In 1961, Clyde Dankert cited a New York Times article from 1949 in which a “well known labor economist” predicted a 20-hour work week by 1990 and a ten hour week by 2050. Eight years later, a vocational educator forecast the 20-hour week by 2000. Also in 1961, Dankert himself suggested 1980 as the year by which, “the thirty-hour workweek should be widely established and some progress made toward the twenty-five-hour week.” Three years later, he was somewhat more circumspect, “In time we should reach the 30-hour week and even the 25-hour week, but despite all the talk about the leisure society, that time is not now and will not be for quite some years.
In a 1957 newsletter, First National City Bank of New York calculated that it would take 31 years to achieve a 32-hour work week if productivity increased at an average of between two and three percent a year and if workers chose to take the benefits in the same proportions of wages and hours as they had from 1909 to 1941. Alternatively, a four-day work week could be attained in eight years if productivity gains were applied exclusively to work time reduction. A similar calculation had been made by Fortune editor, Daniel Seligman in 1954:
A calculation made by Fortune for the years since 1929 suggests that in the past quarter-century U.S. workers have been taking about 60 per cent of the productivity pie in the form of income, about 40 per cent as leisure.

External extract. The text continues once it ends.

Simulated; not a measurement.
{"formula": "YRh2Zn3", "space_group": "Cmcm", "property": "relaxed structure and formation energy", "method": {"name": "r²SCAN", "program": "dft", "known_error": "On alloys and other crystals with few anions or none in our tests, it missed measured formation enthalpies by 0.05 eV per atom and volumes by 1.5% on average. Its competing phases and elements may have used any of our builds. Put on one zero, their energies agreed within 0.13 meV per atom in nine of ten, but about one magnetic run in fifty ended in another state."}, "notes": ["A learned potential took the relaxation's first steps, and DFT finished it. No distortion of lower symmetry was looked for, except any that an order of spins or orbitals brings, so the crystal may be unstable against one.", "The hull is built from a list of measured and predicted phases of these elements, in the same method. Most of those were relaxed by a learned potential and then loosely by DFT, which in a few left the potential's cell as it was.", "In our tests the cohesive energies of 22 transition metals missed by 0.4 eV per atom on average, and a compound carries its elements' errors in proportion.", "The states at the Fermi level are averaged over about 0.1 eV.", "A label such as Zn1 counts that element's sites, in the structure's order.", "The formation energy is relative to hcp Y (ferromagnetic in r²SCAN, unlike the real metal; the moments lower that metal by about 40 meV per Y atom), fcc Rh and hcp Zn."], "caution": "Some of these results are doubtful; see the notes after them.", "structure": {"cell": {"a": 8.763, "b": 8.091, "c": 5.721}, "sites": [["Y", "4c", 0, 0.1408, 0.25], ["Rh", "8e", 0.2627, 0, 0], ["Zn", "4c", 0, 0.5135, 0.25], ["Zn", "8g", 0.1739, 0.7647, 0.25]], "relaxed_in": "r²SCAN", "before_relaxation": {"source": "a calculated one from the Alexandria database", "space_group": "Cmcm", "cell": {"a": 8.832, "b": 8.225, "c": 5.761}, "sites": [["Y", "4c", 0, 0.1373, 0.25], ["Rh", "8e", 0.2603, 0, 0], ["Zn", "4c", 0, 0.5078, 0.25], ["Zn", "8g", 0.1726, 0.7633, 0.25]]}}, "values": {"formation_energy_eV_per_atom": -0.547, "energy_above_hull_meV_per_atom": 45, "cohesive_energy_eV_per_atom": 3.78, "band_gap_eV": 0.0, "states_at_fermi_level_per_eV_per_atom": 0.44, "unenhanced_sommerfeld_coefficient_mJ_per_K2_per_mol_of_atoms": 1.03, "density_g_per_cm3": 8.04, "volume_Å3_per_atom": 16.9, "magnetic_order": "none", "dimensions_of_bonding": 3, "is_polar": false, "nearest_neighbours_Å": {"Rh–Zn": 2.51, "Y–Rh": 2.94}, "neighbours": {"Y": "4 Rh at 2.94 Å, 9 Zn at 3.02 to 3.40 Å and 2 Y at 3.66 Å", "Rh": "6 Zn (2 at 2.51, 2 at 2.53 and 2 at 2.63 Å), 2 Rh at 2.86 Å and 2 Y at 2.94 Å", "Zn1": "4 Rh at 2.53 Å, 4 Zn (2 at 2.54 and 2 at 2.87 Å) and 1 Y at 3.02 Å", "Zn2": "4 Rh (2 at 2.51 and 2 at 2.63 Å), 4 Zn (1 at 2.54, 1 at 3.05 and 2 at 3.17 Å) and 4 Y (1 at 3.03, 2 at 3.33 and 1 at 3.40 Å)"}, "lowest_mixture_of_other_formulas": [{"formula": "RhZn2", "space_group": "Cmcm", "share_of_atoms": 0.5, "formation_energy_eV_per_atom": -0.428, "structure_is_from": "Alexandria"}, {"formula": "YRhZn", "space_group": "Pnma", "share_of_atoms": 0.5, "formation_energy_eV_per_atom": -0.753, "structure_is_from": "the Materials Project"}], "energy_above_that_mixture_meV_per_atom": 43}, "notes_on_the_results": {"notes": ["The crystal lies 45 meV per atom above another structure of this formula, one from OQMD in space group P6/mmm. That structure has a formation energy of −0.592 eV per atom and 16.5 Å³ per atom, and is listed with 6 atoms in its primitive cell. On its own mesh of k-points, that structure's gap is zero in r²SCAN.", "No lower state came from starting with parallel spins."]}, "run_times": {"relaxation_and_ground_state": ["The learned potential PET-MAD, first guess at the structure, which DFT may not use (12 atoms): 13 s on 4 vCPUs (AMD EPYC).", "r²SCAN single point, 5 runs (12 atoms): from 15 s (48 k-points, spin-polarised) to 43 s (432 k-points) on 4 vCPUs (Intel Xeon), summing to 2.1 min.", "r²SCAN relaxation (12 atoms, 200 k-points, 5 steps): 8 s on 16 vCPUs (AMD EPYC).", "r²SCAN single point with band energies (12 atoms, 240 k-points, bands at 185 k-points): 10 s on 16 vCPUs (AMD EPYC).", "Together these used 14 vCPU-minutes."]}}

Assuming that the four-day week for non-agricultural employees will be attained when the total work week is in the vicinity of 32 hours, that productivity continues to increase at an average of 2 or 3 per cent a year, and that something on the order of the recent 60-40 ratio for income and leisure continues in effect, the 32-hour week should be spread throughout the whole non-farm economy in about 25 years.
As did the City Bank forecast, Seligman noted that the shorter work week could be achieved even sooner if workers were willing to forego wage increases.

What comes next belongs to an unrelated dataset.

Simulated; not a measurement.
{"formula": "CaCO3·6H2O", "space_group": "C2/c", "property": "refractive index and optical absorption", "method": {"name": "r²SCAN+rVV10 by independent particles, moved to HSE06's gap, without excitons, local fields, phonons or spin–orbit coupling", "program": "dft", "known_error": "In our tests on three crystals of molecules or rare-gas atoms the refractive index was 6 to 9% too high, partly because their relaxed cells are denser than the measured ones."}, "notes": ["The onsets rest on HSE06's gap, which is too narrow in such crystals, and leave out excitons, which lower a real edge and so take back much of that error, or reverse it. In our two tests, that gap lay 0.3 and 0.4 eV above the measured edge of absorption.", "The remaining notes are on the crystal's structure and ground state.", "In a crystal of molecules, the gap in r²SCAN+rVV10 was typically 35 to 45% narrower than by G₀W₀ in our tests."], "values": {"refractive_index_at_long_wavelengths": 1.53, "electronic_permittivity": 2.34, "refractive_index_at_589_nm": 1.54, "refractive_index_at_589_nm_by_polarisation": {"at 36° from a": 1.48, "along b": 1.56, "at 15° from c": 1.58}, "birefringence_at_long_wavelengths": 0.092, "birefringence_at_589_nm": 0.096, "abbe_number": 78, "onset_of_direct_absorption_at_1_per_μm_eV": 8.17, "onset_above_band_gap_eV": 1.16, "onset_of_direct_absorption_at_10_per_μm_eV": 8.55, "direct_absorption_at_589_nm_per_μm": 0, "efficiency_of_an_ideal_solar_cell_0.5_μm_thick_by_direct_absorption_percent": 0.0}, "measured": ["Measured: refractive index 1.545 (ikaite, at 589 nm, greatest principal value, approximate).", "Measured: refractive index 1.535 (monoclinic, at 589 nm, middle principal value).", "Measured: refractive index 1.46 (monoclinic, at 589 nm, least principal value)."], "structure": {"cell": {"a": 8.599, "b": 8.222, "c": 10.83, "beta": 110.64}, "sites": [["Ca", "4e", 0, 0.1496, 0.25], ["H", "8f", 0.0779, 0.1901, 0.0012], ["H", "8f", 0.1567, 0.3394, 0.0945], ["H", "8f", 0.1289, 0.4941, 0.334], ["H", "8f", 0.1257, 0.3974, 0.6498], ["H", "8f", 0.1857, 0.4075, 0.5266], ["H", "8f", 0.2149, 0.1155, 0.6418], ["C", "4e", 0, 0.8064, 0.25], ["O", "4e", 0, 0.6503, 0.25], ["O", "8f", 0.0242, 0.1135, 0.6561], ["O", "8f", 0.1242, 0.2252, 0.094], ["O", "8f", 0.1729, 0.3852, 0.3636], ["O", "8f", 0.2097, 0.4445, 0.618]], "relaxed_in": "r²SCAN+rVV10", "starting_structure": "a measured one from the Crystallography Open Database"}, "ground_state": {"method": "r²SCAN+rVV10", "program": "dft", "energy_above_hull_meV_per_atom": 0, "magnetic_order": "none"}, "notes_on_the_results": {"notes": ["Every transition is moved up by 1.37 eV, which makes the least direct gap 7.01 eV, as in HSE06. That is also its band gap, to within 0.02 eV.", "The transition across r²SCAN+rVV10's least direct gap, at Γ, is weak: its Kane energy 2|p|²/m is 0.01 eV, as a mean over polarisations. That is summed over the 2 transitions within about 0.03 eV of the lowest. The first transition at that point whose mean Kane energy is 1 eV or more lies 1.36 eV higher.", "Direct absorption that is under 1 per μm, but can still matter in a thick piece, begins at the least direct gap of 7.01 eV.", "Some polarisation reaches 1 per μm at 8.01 eV, and at 8.25 eV all of them do, a spread of 0.24 eV. The first polarisation lies at 6° from a and the last nearly perpendicular to the ab plane, 87° apart.", "Up to 14 eV, the mean ε₂, smoothed by 0.1 eV, has peaks of 3.5 at 9.0 eV and 1.8 at 11.5 eV.", "The remaining notes are on the crystal's structure and ground state.", "Its volume ends 7% smaller than in the measured structure from which it began. The calculation leaves out thermal and zero-point expansion."]}, "run_times": {"this_property": ["HSE06 single point with band energies (46 atoms, 18 k-points, bands at 4 k-points): 24 s on 16 vCPUs (AMD EPYC).", "r²SCAN+rVV10 single point with independent-particle optics (46 atoms, 48 k-points, 193 bands, k·p interpolation between the k-points): 26 s on 16 vCPUs (AMD EPYC).", "r²SCAN+rVV10 single point with independent-particle optics (46 atoms, 48 k-points, 1 k-point for the optics, 84 empty bands): 21 s on 16 vCPUs (AMD EPYC).", "Together these used 19 vCPU-minutes."]}}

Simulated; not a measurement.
{"material": "amorphous Hf₀.₉Sc₀.₁O₁.₉₅ on 4H-SiC", "family": "amorphous insulators on GaN and silicon carbide", "design": {"channel": "4H-SiC", "host": "Hf", "guest": "Sc", "share": 0.1, "nitrogen": 0}, "what": "band alignment of amorphous Hf₀.₉Sc₀.₁O₁.₉₅ on 4H-SiC(0001)", "method": "The line-up is the mean of 10 stacks in r²SCAN, and the insulator's edges are the median of 6 vibrating cells in dielectric-dependent PBE0. All were quenched with the learned potential PET-MAD. The channel's edges are HSE06's, with spin–orbit coupling. The code is our DFT code, but for the channel's lattice and spin–orbit shift and the permittivity, which are VASP's. The interfaces are abrupt, with no interlayer. A stack has a gap if r²SCAN gives it over 0.3 eV at its one k-point. The others are averaged in, and the barriers are unsound if they are the majority. The optical permittivity is from r²SCAN in VASP.", "check_against_measurements": {"summary": "Barriers for holes were compared with 18 photoemission values from three groups, mostly of simple oxides on GaN. A change of insulator within one group's values was 0.63 eV off, against 1.03 eV for predicting no change, but among the metal oxides alone it was hardly better than predicting no change. Barriers for electrons failed the same check (1.6 eV off, no better than no change), and oxynitrides, the interface's own dipole and the other properties are unchecked.", "properties": {"barrier for holes": {"bar": "missed, with an error in a change of 0.63 eV, where 0.5 was allowed and predicting no change gives 1.03", "least_change_taken_as_resolved": "0.65 eV"}}, "failed": {"barrier for electrons": "an error in a change of 1.63 eV, against a bar of 0.50 and 1.60 for predicting no change"}}, "known_limit": "Against 12 measured cases on GaN and SiC, ten of this method's conduction edges were within about 0.8 eV, as often high as low. MgO's was about 3 eV too low, and that of an oxide of Al and Ti 1.5 eV too high. So a change in the barrier for electrons between insulators was no better than predicting none.", "caveats": ["By our own rule, a cell is partly crystallised if its cations' strongest Bragg peak is over half a perfect crystal's. Glassy ones have 0.15 to 0.4 of it, and some lie between.", "The hybrid's gaps of these glasses can miss those of real films by about 2 eV either way. Silica's is 9.9 eV against a measured 8.9 (Afanas'ev and Stesmans, 2000), and MgO's barriers on GaN are 2.3 eV for holes and 0.1 for electrons, against a measured 1.2 and 2.8 (Supardan and colleagues, 2019)."], "against_photoemission": "This very pair wasn't compared. In the check's HfO₂ on 4H-SiC, the insulator's conduction edge over the channel's valence edge is 0.23 eV above one group's measured value, and the barrier for holes is 0.57 eV above one group's measured value. This design may miss by another amount.", "percent_of_stacks_with_a_gap": 100.0, "channel_gap_ev": 3.137, "values": {"electron_barrier_ev": 0.851, "hole_barrier_ev": 2.072, "insulator_gap_ev": 6.06, "density_g_cm3": 8.464, "optical_permittivity": 4.087}, "standard_errors_of_sampling": {"electron_barrier_ev": 0.082, "hole_barrier_ev": 0.089, "insulator_gap_ev": 0.1, "density_g_cm3": 0.106, "optical_permittivity": 0.057}, "partly_crystallised_but_counted_with_the_rest": {"stacks": "0 of 10", "cells_of_the_glass": "0 of 6"}, "definitions": "The barrier for holes is the channel's valence edge less the insulator's, and that for electrons is the insulator's conduction edge less the channel's. By our own rule, the glass's valence edge passes over one filled level for every 20 anions, which in oxides usually puts it 0.2 to 0.7 eV under the highest, and with nitrogen can put it further. Its conduction edge passes over up to as many empty levels that are spread over fewer than ten atoms.", "run_times": ["r²SCAN and HSE06 on the channel's crystal in our DFT code (8 atoms): 8 s on 16 vCPUs (Intel Xeon).", "melt, quench and vibrations of the glass with PET-MAD, 6 runs (106 atoms): 2,211 to 2,326 s each on 4 vCPUs (AMD EPYC).", "r²SCAN relaxation of the glass in our DFT code, 6 runs (106 atoms): 157 to 809 s each on 16 vCPUs (AMD EPYC, Intel Xeon).", "levels of the glass in our DFT code, once with HSE06 and twice with dielectric-dependent PBE0, 6 runs (106 atoms): 526 to 819 s each on 16 vCPUs (AMD EPYC, Intel Xeon).", "melt and quench of the insulator on the channel with PET-MAD, 10 runs (286 atoms): 603 to 2,320 s each on 16 vCPUs (AMD EPYC, Intel Xeon).", "r²SCAN relaxation of the stack in our DFT code, 10 runs (382 atoms): 383 to 850 s each on 16 vCPUs (AMD EPYC, Intel Xeon)."]}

In fact, productivity gains from 1954 to 1979 averaged 2.4 percent per year. From 1957 to 1988, annual productivity gains averaged 2.2 percent. Assuming 40 percent of actual historical productivity gains, ten paid holidays, and four weeks annual vacation, a 32-hour workweek should have been realized by around 1990 — aside from the likelihood that progressive reduction of the hours of work would have accelerated productivity gains.

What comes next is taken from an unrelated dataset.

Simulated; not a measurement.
{"formula": "Ra2YbSbO6", "space_group": "Fm-3m", "property": "electric field gradients and quadrupole couplings", "method": {"name": "r²SCAN", "program": "dft", "known_error": "In our tests on 74 crystals, none a known magnet or with a U, 83 quadrupole couplings lay typically 10% from the measured ones, but small ones can be far off, and in four salts with nearly degenerate d orbitals Fe's Mössbauer splittings were mostly 1.6 to 3 times too large."}, "notes": ["The gradients are for atoms at rest. Vzz is the tensor's principal value of largest size. A coupling is the size of eQVzz/h, for the isotope's tabulated quadrupole moment Q (Stone, IAEA, INDC(NDS)-0833, 2021).", "Spin–orbit coupling is left out, which can move the gradients at and beside Yb and Sb. In our tests it moved some heavy elements' by next to nothing, and Bi's in Bi₂Se₃ by over half.", "We haven't compared a gradient at Ra with measurement, so the known error doesn't cover it.", "The gradients are those of the magnetic state, whose order, uneven filling of the orbitals or slight distortion can give a site a gradient or an asymmetry that the structure's symmetry forbids. Where it makes a site's atoms differ, the largest is given. An NQR line leaves out the hyperfine field of that order, which would split it.", "The remaining notes are on the crystal's structure and ground state.", "Nearly all the compounds of Ra from which the hull is built are copies of like elements' compounds, so a missing competing phase is likelier than usual.", "r²SCAN binds trivalent Yb too weakly, by about 0.6 eV for each Yb atom beyond its usual error, and divalent YbCl₂ by 0.4, in our tests against measurement. It also puts Yb's filled 4f levels too high, which narrows the gap of a compound of divalent Yb or closes it.", "Beside the open 4f shell of trivalent Ce, Eu or Yb, the gap in r²SCAN usually opens at the 4f levels, and was 4 to 8 times too narrow in our tests on five oxides.", "r²SCAN can choose the wrong magnetic order, or give one to a crystal that really has none."], "caution": "The crystal's structure or ground state is in some doubt; see the notes after the results.", "values": {"sites": {"Ra": {"Vzz_1e21_V_per_m2": -0.147, "asymmetry": 0.02}, "Yb": {"Vzz_1e21_V_per_m2": null}, "Sb": {"Vzz_1e21_V_per_m2": -0.084, "asymmetry": 0.1, "isotope": "121Sb", "quadrupole_coupling_size_MHz": 1.1, "highest_NQR_line_MHz": 0.331}, "O": {"Vzz_1e21_V_per_m2": 8.05, "asymmetry": 0.04, "Vzz_axis": "along ⟨100⟩ (along its bonds to Sb and Yb)", "isotope": "17O", "quadrupole_coupling_size_MHz": 4.99, "highest_NQR_line_MHz": 1.5}}}, "structure": {"cell": {"a": 8.472}, "sites": [["Ra", "8c", 0.25, 0.25, 0.25], ["Yb", "4a", 0, 0, 0], ["Sb", "4b", 0.5, 0.5, 0.5], ["O", "24e", 0.2628, 0, 0]], "relaxed_in": "r²SCAN", "starting_structure": "a guess, made by putting other elements into another crystal's structure, with its cell estimated from like compounds, by learned potentials and a fit to DFT's volumes"}, "ground_state": {"method": "r²SCAN", "program": "dft", "energy_above_hull_meV_per_atom": 0, "magnetic_order": "antiferromagnetic", "kind_of_order_is_decided_in_this_method": false}, "notes_on_the_results": {"notes": ["In 10²¹ V/m², Vzz comes out as −2.35 (asymmetry 0.14) at Yb. That isn't given as a value, since the f shell may be partly filled, and this calculation can't be relied on for which of its orbitals are filled.", "Among the atoms of O, Vzz lies along 3 different directions.", "By Löwdin's projections, O's p orbital along the axis of Vzz holds 1.55 electrons, and the two across it 1.74 each on average. These counts move charge from anions to cations, so they compare only between sites with like neighbours, and to about 0.03 electron. In our tests an imbalance of under 0.2 electron followed the gradient poorly.", "The remaining notes are on the crystal's structure and ground state.", "The magnetic order is undecided, since the lowest states are too close to rank with confidence."]}, "run_times": {"this_property": ["r²SCAN single point with electric field gradients (20 atoms, 147 k-points, spin-polarised): 80 s on 16 vCPUs (Intel Xeon).", "r²SCAN single point (20 atoms, 147 k-points, spin-polarised): 1.7 min on 16 vCPUs (Intel Xeon).", "Together these used 49 vCPU-minutes."]}}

Using the same assumptions, the work week in 2016 should be around 26 hours. Or perhaps people would prefer to continue with the 32-hour week and take three months annual vacation. These calculations overlook the fact that reduction of the hours of work had already stagnated in the early post-war period. If we backdate the 40 percent of productivity reduction to 1950, the 32-hour mark could have been reached seven years earlier.
Edward Denison estimated that 10% of historical productivity gains could be attributed directly to hours reduction. The chart below factors in that additional 10% productivity gain and compares actual average annual hours, 1950 – 2015 with potential hours if reduced according to Seligman’s and Denison’s assumptions:
But you can’t have it now. You just can’t. How about a tax cut for the richest, instead?